Eugene O'Neill's America Desire Under Democracy
by John Patrick Diggins
University of Chicago Press, 2007
Cloth: 978-0-226-14880-9 | Electronic: 978-0-226-14882-3
DOI: 10.7208/chicago/9780226148823.001.0001
ABOUT THIS BOOKAUTHOR BIOGRAPHYREVIEWSTABLE OF CONTENTS

ABOUT THIS BOOK

In the face of seemingly relentless American optimism, Eugene O’Neill's plays reveal an America many would like to ignore, a place of seething resentments, aching desires, and family tragedy, where failure and disappointment are the norm and the American dream a chimera. Though derided by critics during his lifetime, his works resonated with audiences, won him the Nobel Prize and four Pulitzer, and continue to grip theatergoers today. Now noted historian John Patrick Diggins offers a masterly biography that both traces O’Neill’s tumultuous life and explains the forceful ideas that form the heart of his unflinching works.

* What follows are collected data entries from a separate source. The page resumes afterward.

Computed values

sellaite (MgF2), (001) surface plane, 7.5 Å thick film | HSE06@PBE | theoretical smallest direct gap 8.161 eV [measured: bulk MgF2 (P42/mnm): optical gap = 11.8 eV (single crystal, approximate one-photon absorption edge)]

α-Al2O3 in R-3c, N on O's site, charge +2, C1 symmetry
functional: r2SCAN meta-GGA
N-O bond distance at the defect site: 1.481 Å
net spin magnetic moment: 1 μB

cubic boron monoarsenide in F4̄3m, No. 216, substitutional antimony impurity at the arsenic site, neutral point defects, number density 1·10²⁰ cm⁻³
functional: PBEsol (partly with r2SCAN force constants) + T-matrix and Boltzmann transport
remark: the same calculation in r2SCAN missed its lab check
mean defect scattering rate of 1.5 THz phonons: 0.13 ns⁻¹
mean defect scattering rate of 2 THz phonons: 0.52 ns⁻¹
mean defect scattering rate of 3 THz phonons: 6.7 ns⁻¹
mean defect scattering rate of 4 THz phonons: 65 ns⁻¹
mean defect scattering rate of 6 THz phonons: 26 ns⁻¹
mean defect scattering rate of 8 THz phonons: 18 ns⁻¹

DFT results

When Ge3SiO8 [C2/m] (+2.25% uniaxial strain parallel to [100]) is calculated with GGA-PBEsol, the mean atomic volume is 9 Å3/atom.
We ran MACE-MPA-0 (machine-learned potential) on Na2Ti2Sb2O [I4/mmm] (+1.2% equibiaxial strain in (110)) and found that its E_strain is 2.156 meV per atom and its mean biaxial stress (tension positive) is 1.357 GPa.
We ran GGA-PBE on silica (SiO2) [Cc] (+2% uniaxial strain parallel to [010]) and found that its computed min. direct gap is 5.483 eV. Measurements on unstrained SiO2 (P42/mnm) find an optical gap of 8.75 eV (single crystal, 290 K, optical absorption threshold).
When Ta2NbVO10 [Pm] ((001) in-plane biaxial strain of -2.4%, no out-of-plane cell relaxation) is calculated with r²SCAN, the computed min. direct gap is 2.026 eV.
When Ga2AlPAs2 [Cm] is calculated with PBE0@PBE, the computed min. direct gap is 2.719 eV.
We ran Tersoff (force field) on hexagonal-diamond germanium (+0.8% uniaxial strain parallel to [11-20]) and found that its E_strain is 0.678 meV per atom and its uniaxial normal stress (compression negative) is 1.173 GPa.
We ran rSCAN on HfRuPtSi2 [I-4m2] and found that its computed band-gap energy is 0.0 eV.
When zincblende gallium phosphide [F-43m] (+2% uniaxial strain parallel to [110]) is calculated with LDA, the mean atomic volume is 20 Å3/atom. Measurements on unstrained GaP (F-43m) find a volume of 20.24 Å³/atom (diffraction).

Calculated properties

the +3% strained C-terminated 3C-SiC(111) surface functionalized with ⅔ NC and ⅓ P was studied in DFT-PBEsol, where its surface grafting energy equals 0.493 eV per site.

Computed values

| crystal | symmetry | case | theory | remark | result | experiment |
|---|---|---|---|---|---|---|
| Nb₄H₃Se₂S₆ | #194 | - | optB88-vdW | - | net magnetic moment 0.00 μB per atom | - |
| SrNbO3 | Pnma | (001) surface | DFT-r2SCAN | - | work function 2.74 eV | - |
| Zr₆MnZn₅ | #123 | - | DFT-r2SCAN | the magnetic order is undecided | net magnetic moment 0.00 μB per atom | - |
| Cu₄ZrTe₄ | #121 | - | DFT-r2SCAN | - | formation energy -0.39 eV per atom | - |
| Cu₂CdSiTeSe₃ | #8 | - | DD-RSH-CAM with spin-orbit coupling | - | computed band gap 1.65 eV | - |
| Bi₂GeTe₄ | #160 | (11-20) facet | r2SCAN+rVV10 | - | surface energy 0.54 J/m² | - |
| 3R-cuprous chromite | - | - | r2SCAN+U | - | computed band gap 2.38 eV | band gap = 3.2 eV |
| Sr₄BiNTe | #107 | - | DFT-HSE06 | - | computed least direct gap 1.60 eV | - |
| magnesium sesquicarbide | #12 | - | DFT-r2SCAN | - | density 2.59 g/cm³; energy above competing phases 112 meV/atom; cohesive energy 5.14 eV/atom | density = 2.58 g/cm³ (β, monoclinic) |
| Er₃B₅O₁₂ | #53 | temperature: 300, grain: 20, mass of: Er, mass: 45.0 | Boltzmann equation in r2SCAN, with Er's mass set to 45 | - | mean lattice thermal conductivity in grains of 20 nm at 300 K by the Boltzmann equation in r2SCAN, with one element's mass changed 3.64 W/(m K) | - |
| Ba6CeO8 | Fm-3m | - | DFT-r2SCAN | - | bulk modulus 74 GPa | - |
| SmYCo₄ | #216 | (3 1 1) facet | DFT-r2SCAN | - | surface energy 1.42 J/m² | - |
{"compound": "tetragonal LiMgIn3As4", "space_group": "#115", "method": "HSE06 hybrid DFT", "theoretical direct gap E_g^dir [eV]": 0.78}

Diggins paints a richly detailed portrait of the playwright’s life, from his Irish roots and his early years at sea to his relationships with his troubled mother and brother. Here we see O’Neill as a young Greenwich Village radical, a ravenous autodidact who attempted to understand the disjunction between the sunny public face of American life and the rage that he knew was simmering beneath. According to Diggins, O’Neill mined this disjunction like no other American writer. His characters burn with longing for an idealized future composed of equal parts material success and individual freedom, but repeatedly they fall back to earth, pulled by the tendrils of family and the insatiability of desire. Drawing on thinkers from Emerson to Nietzsche, O’Neill viewed this endlessly frustrated desire as the problematic core of American democracy, simultaneously driving and undermining American ideals of progress, success, and individual freedom.

Melding a penetrating assessment of O’Neill’s works and thought with a sensitive re-creation of his life, Eugene O’Neill’s America offers a striking new view of America’s greatest playwright—and a new picture of American democracy itself.

AUTHOR BIOGRAPHY

John Patrick Diggins is Distinguished Professor in the PhD Program at the Graduate Center, City University of New York. He is the author of several books, including, most recently, Ronald Reagan: Fate, Freedom, and the Meaning of History.

REVIEWS

“Biographers have published dozens of books on Eugene O’Neill over the last 50 years in an attempt to explain the complexities of America's 20th-century ‘master playwright.’ What makes Diggins’s thoroughly researched effort particularly effective is his use of political, philosophical, social, psychological, and religious themes in his discussion of O’Neill’s life and plays within the context of a dynamic American society. Diggins begins with a narrative describing O’Neill’s troubled early personal life and follows with thematic chapters discussing the major influences on the playwright’s writing, from contemporary philosophers like Friedrich Nietzsche to the ancient Greek tragedians. Diggins generously illustrates each theme with multiple examples from O’Neill’s plays and correspondences. Particularly insightful are his comparisons of O’'Neill’s work with that of other great writers on the theme of American democracy, including Alexis de Tocqueville, Ralph Waldo Emerson, and Abraham Lincoln. This book offers the reader a lot to think about, regarding not only O’'Neill’s life and work but also American society at large.”

— Library Journal

"Shedding new light on the O'Neill canon, Diggins offers an einsightful examination of O'Neill's haunted past and the cultural background against which he wrote his plays. This is the first book this reviewer has encountered that fully explains how . . . 'O'Neill's writing traces a dark stain on American history.' "
— Choice

"[The book] succeeds in placing O'Neill in the context of a body of philosophical, political, and historical thought, and it makes a convincing case for Diggins's contention that O'Neill was a prime example of what Eric Bentley has called the playwright as thinker."
— Brenda Murphy, Journal of American History

TABLE OF CONTENTS

Preface and Acknowledgments

- John Patrick Diggins
DOI: 10.7208/chicago/9780226148823.003.0001
[Eugene O'Neill, American democracy, Alexis de Tocqueville, America, ourselves]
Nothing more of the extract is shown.